** What to do **
The listing below holds a line with "One point defect" and a later line with "A neutral Al". Write out those two lines and every line between them, exactly, and nothing else.

** Collected material **
*** Block opens ***

Relaxed structures: Al4C3

One point defect at a time was put into Al4C3: Al vacancy (site 1 of 2); Al vacancy (site 2 of 2); Al interstitial. The perfect cell has 28 atoms. Its lattice was held, and the atoms relaxed.

A neutral Al interstitial in Al4C3 (R-3m), 28-atom cell, relaxed in PBEsol (GPAW):
{"group": "R3m", "cell": {"a": 6.686, "c": 25.021}, "sites": [["Al", "3a", 0, 0, 0.2026], ["Al", "3a", 0, 0, 0.3912], ["Al", "3a", 0, 0, 0.6297], ["Al", "3a", 0, 0, 0.7952], ["Al", "3a", 0, 0, 0.9225], ["Al", "9b", 0.0022, 0.5011, 0.3727], ["Al", "9b", 0.0148, 0.5074, 0.1997], ["Al", "9b", 0.0219, 0.5109, 0.7932], ["Al", "9b", 0.1834, 0.3667, 0.9703], ["C", "3a", 0, 0, 0.2773], ["C", "3a", 0, 0, 0.49], ["C", "3a", 0, 0, 0.7158], ["C", "9b", 0.1669, 0.3338, 0.0496], ["C", "9b", 0.1695, 0.3391, 0.8287], ["C", "9b", 0.171, 0.342, 0.6149]]}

*** Block closes ***

** Expected answer **
One point defect at a time was put into Al4C3: Al vacancy (site 1 of 2); Al vacancy (site 2 of 2); Al interstitial. The perfect cell has 28 atoms. Its lattice was held, and the atoms relaxed.

A neutral Al interstitial in Al4C3 (R-3m), 28-atom cell, relaxed in PBEsol (GPAW):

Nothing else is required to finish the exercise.